Now, as we see from this picture the decline in Weekly Range is associated with rising markets. I believe we will keep dropping till 3% or so and then we will rebound moving beyond 12,000. I predict 12,000 by the end of 2005, but that's just a pure speculation.
OTOH, I believe, based on more reliable indicators, that next week will bring a swift move past 10,000. In other words, I am expecting a strong Christmas rally that will take us to 10,200 or so by January 1st, 2004. 10,000 is going to be a major support soon.
Quote from Lawrence Chan:
The SPX picture is about the same as the Dow one.
As NDX and SPX do not have the same long term history. They cannot properly illustration the point that the US mkt moves in range expansion cycle and contraction cycle.
Notice in the original chart, going all the way back in history, all range expansions lead to major mkt corrections. The level of % range that starts such corrections are all at about the same level. The latest 2000 top is no difference.

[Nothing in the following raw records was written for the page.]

Simulation summary

zincblende Sn$_{0.5}$Ge$_{0.5}$ by GFN1-xTB (tight binding) -> compression modulus 65 GPa
BaSbPO$_{2}$ (P4/mmm) by MACE-MPA-0 (machine-learned potential) -> enthalpy of formation -1.24 eV atom⁻¹
GaScAlInN$_{4}$ (Cm) by DFT (LDA) -> computed bandgap energy 1.80 eV
InAl$_{2}$Sb$_{3}$ (P3m1) by DFT-PBEsol -> harmonic mean of the directional hole effective masses 0.113 m_0
B2 NiAl, +1.6% biaxial (111) strain at constant perpendicular cell length by EAM (force field) (remark: without LO-TO splitting) -> highest Γ-point phonon frequency 319 1/cm
SrAl$_{2}$NbO$_{6}$ (R32) by MACE-MPA-0 (machine-learned potential) -> lowest zone-center optical phonon frequency (negative if imaginary) -281.4 1/cm
Ga3PNSb (P3m1) by DFT-PBE (remark: doubtful) -> N(E) within ~0.2 eV of E$_{F}$ 0.180 states/eV per atom
MnCdTe2 (R3m), spins alternating (0001) planes by DFT-PBEsol -> density 5.456 g/cm³, ⟨d$_{NN}$⟩ 2.716 Å
WCrO$_{6}$ (P4/mmm) by DFT-r2SCAN -> cell parameter a 5.231 Å, c-axis lattice parameter 3.743 Å, density 5.381 g/cm³, ⟨d$_{NN}$⟩ 1.828 Å, d$_{min}$(W–first shell) 1.871 Å, d$_{max}$ from W to its first coordination shell 1.897 Å
PbZn$_{3}$S$_{4}$ (P3m1) by DFT-PBEsol -> density 4.989 g/cm³, ⟨d$_{NN}$⟩ 2.377 Å, cell parameter a 3.845 Å, c-axis lattice parameter 13.82 Å, mean bond length between the Pb site and its 4 nearest neighbours 2.804 Å
Co$_{3}$Ru$_{2}$PtSi$_{3}$ (Amm2) by DFT-PBEsol -> mean atomic volume 12.7 Å^3/atom
ZrWN (Cm) by PET-MAD-S 1.6 (machine-learned potential) (remark: without LO-TO splitting) -> highest Γ-point phonon frequency 620 1/cm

## Ra<sub>2</sub>Fe<sub>2</sub>OS<sub>2</sub>F<sub>2</sub> [#139]
r2SCAN results
volume: 19 Å³/atom

## CoAl [P213]
PBE results
volume: 12 Å³/atom

## RbAgF<sub>4</sub> [#12]
r2SCAN results
volume: 19 Å³/atom

## silver indium disulfide (AgInS<sub>2</sub>) [#33]
r²SCAN+rVV10 results
volume: 24 Å³/atom
lab value: volume = 24.22 Å³/atom (diffraction)

## LiFe<sub>2</sub>OsO<sub>6</sub> [#146]
HSE06 results
volume: 10 Å³/atom

## elemental selenium (Se) [#142]
PBE results
volume: 51 Å³/atom
lab value: Se (P21/c): volume = 30.13 Å³/atom (diffraction)

## Cu<sub>2</sub>MnO<sub>4</sub> [#59]
r2SCAN results
volume: 11 Å³/atom

## Ca<sub>2</sub>SnBr<sub>6</sub> [#164]
r²SCAN+rVV10 results
volume: 33 Å³/atom

## LaAcTi<sub>2</sub>O<sub>6</sub> [#155]
r2SCAN results
volume: 13 Å³/atom

## 2H-BaCoO3 [P63/mmc]
r²SCAN+U results
volume: 13 Å³/atom
lab value: BaCoO3 (P-6m2): volume = 13.11 Å³/atom (diffraction)

## Hg<sub>2</sub>Cd<sub>5</sub>S<sub>6</sub>Cl<sub>2</sub> [#44]
r²SCAN+rVV10 results
volume: 26 Å³/atom

## As<sub>4</sub>O<sub>4</sub>Cl<sub>12</sub> [#82]
r²SCAN+D4 results
volume: 23 Å³/atom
Computed values

Formula; Space group; Case; Method; Remark; Work function [eV]; expt.
tetragonal ordered Si₁.₅Ge₀.₅C; I4̄m2; (100) face, 9.8 Å thick layer; revPBE+D3(BJ); -; 4.32; -
tetragonal ordered Ti₀.₅Zr₀.₅C; P4/mmm; (110) face, 11.4 Å thick layer; r2SCAN+D3(BJ)-ATM; -; 4.11; -
tungsten disulfide; -; bromine-on-sulfur substitution (Br_S) in a sheet, substitution level 1/24; r2SCAN; doubtful; 4.10; -
orthorhombic thorium digermanide; Cmcm; (001) face, 4.0 Å thick layer; PBEsol; -; 3.77; -
tetragonal Hf₂PtCu; P4/mmm; (110) face, 4.7 Å thick layer; r2SCAN; -; 4.07; -
orthorhombic ordered Ta₀.₅Nb₀.₅N; Imm2; (010) face, 4.3 Å thick layer; LDA; -; 5.07; -
hexagonal ThCd₃; P6₃/mmc; (0001) face, 9.8 Å thick layer; optB86b-vdW; -; 3.72; -
NaCl-type hafnium carbide; -; (110) face, 13.0 Å thick layer; LDA; -; 3.93; HfC (Fm-3m): work function = 3.4 eV
hexagonal lutetium monotelluride; P6₃/mmc; (101̄0) face, 10.4 Å thick layer; PBE; -; 3.41; -
rock-salt SnAs; Fm-3m; (001) surface, 17.2 Å film; PBE; -; 4.29; -
orthorhombic CoNiGeSi; Pmm2; (110) face, 8.9 Å thick layer; PBEsol; -; 4.85; -
Ba3Al2Si2; Immm; (010) surface, 10.2 Å film; r2SCAN; -; 2.81; -
orthorhombic BaCoMnGe₂; Fdd2; (010) face, 10.6 Å thick layer; PBE; doubtful; 3.53; -
hexagonal MoOs; P6̄m2; (112̄0) face, 6.9 Å thick layer; PBE; -; 3.84; -
ε-FeSi-type nickel monosilicide; -; (001) face, 6.7 Å thick layer; LDA; -; 4.77; NiSi (Pnma): work function = 4.84 eV
HfZrTiN3; Imm2; (010) surface, 6.7 Å film; PBEsol; -; 2.48; -
Cr2C; P-3m1; (10-10) surface, 9.7 Å film; PBE; doubtful; 3.30; -
orthorhombic TiGaSb; Fdd2; (100) face, 5.3 Å thick layer; PBE; -; 4.37; -
ordered W₀.₅Mo₀.₅; -; film, in (010) orientation,, approximately 9 Å thick, {110} in cubic notation, with ruthenium replacing the outermost molybdenum; PBE; -; 4.74; -
orthorhombic ordered W₀.₅Mo₀.₅N; Pnnm; (100) face, 4.9 Å thick layer; LDA; -; 5.00; -
monoclinic AgAl; P2/m; (100) face, 8.6 Å thick layer; PBE; -; 4.14; -
Ti2AlAs; Imm2; (100) surface, 6.9 Å film; RPBE; -; 3.23; -
monoclinic MoCrSi₂; P2₁; (001) face, 4.7 Å thick layer; LDA; -; 4.21; -
NaCl-type scandium antimonide; -; (001) face, 14.7 Å thick layer; PBE; -; 4.24; -
orthorhombic CoPd; Pmmn; (100) face, 6.6 Å thick layer; PBEsol; -; 4.56; -
tetragonal CuAl; P4/mmm; (110) face, 6.2 Å thick layer; PBE; -; 4.42; -
tetragonal AgFeAs; P4/nmm; (001) face, 12.2 Å thick layer; PBE; doubtful; 3.52; -
tantalum arsenide; -; film, in (100) orientation,, approx. thickness 9 Å, Ge instead of the outermost As; PBE; -; 4.63; -
monoclinic TaSnS₃Se; Pm; two-dimensional (2D) nanosheet, 2-layer; optB88-vdW; doubtful; 5.74; -
orthorhombic VNbS₄; Cmmm; (100) face, 4.1 Å thick layer; PBE; -; 5.35; -
cobalt; -; film, in (0001) orientation,, approx. thickness 14 Å, Ag instead of the outermost Co; PBE; -; 4.74; -
C3Si; R3m; (11-20) surface, 8.5 Å film; LDA; -; 5.16; -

We were at such high % range level back in Jun this year and the current % range decline is very odd because it is not associated with similar level of decline in price comparing to the other historical periods.

Quote from marketsurfer:
lawrence,
not to diminish you points as they are valid, do you not believe that the "ever changing" dow components and weightings would make historical range expansions a mute point ?
furthermore, it appears to me, that the sp500 would more accurately reflect future price simply due to more data points across a wider spectrum ?
best,
surfer![]()


Quote from Cheese:
A slide of 40 points on the Dow and then the climb of 80 points this Friday (Dec 12) would meet either forecast of up or down earlier on this thread.
Slapshot, you said that "we are in/near the top 100 or so points for this rally". Do you still feel so given this Fridays close?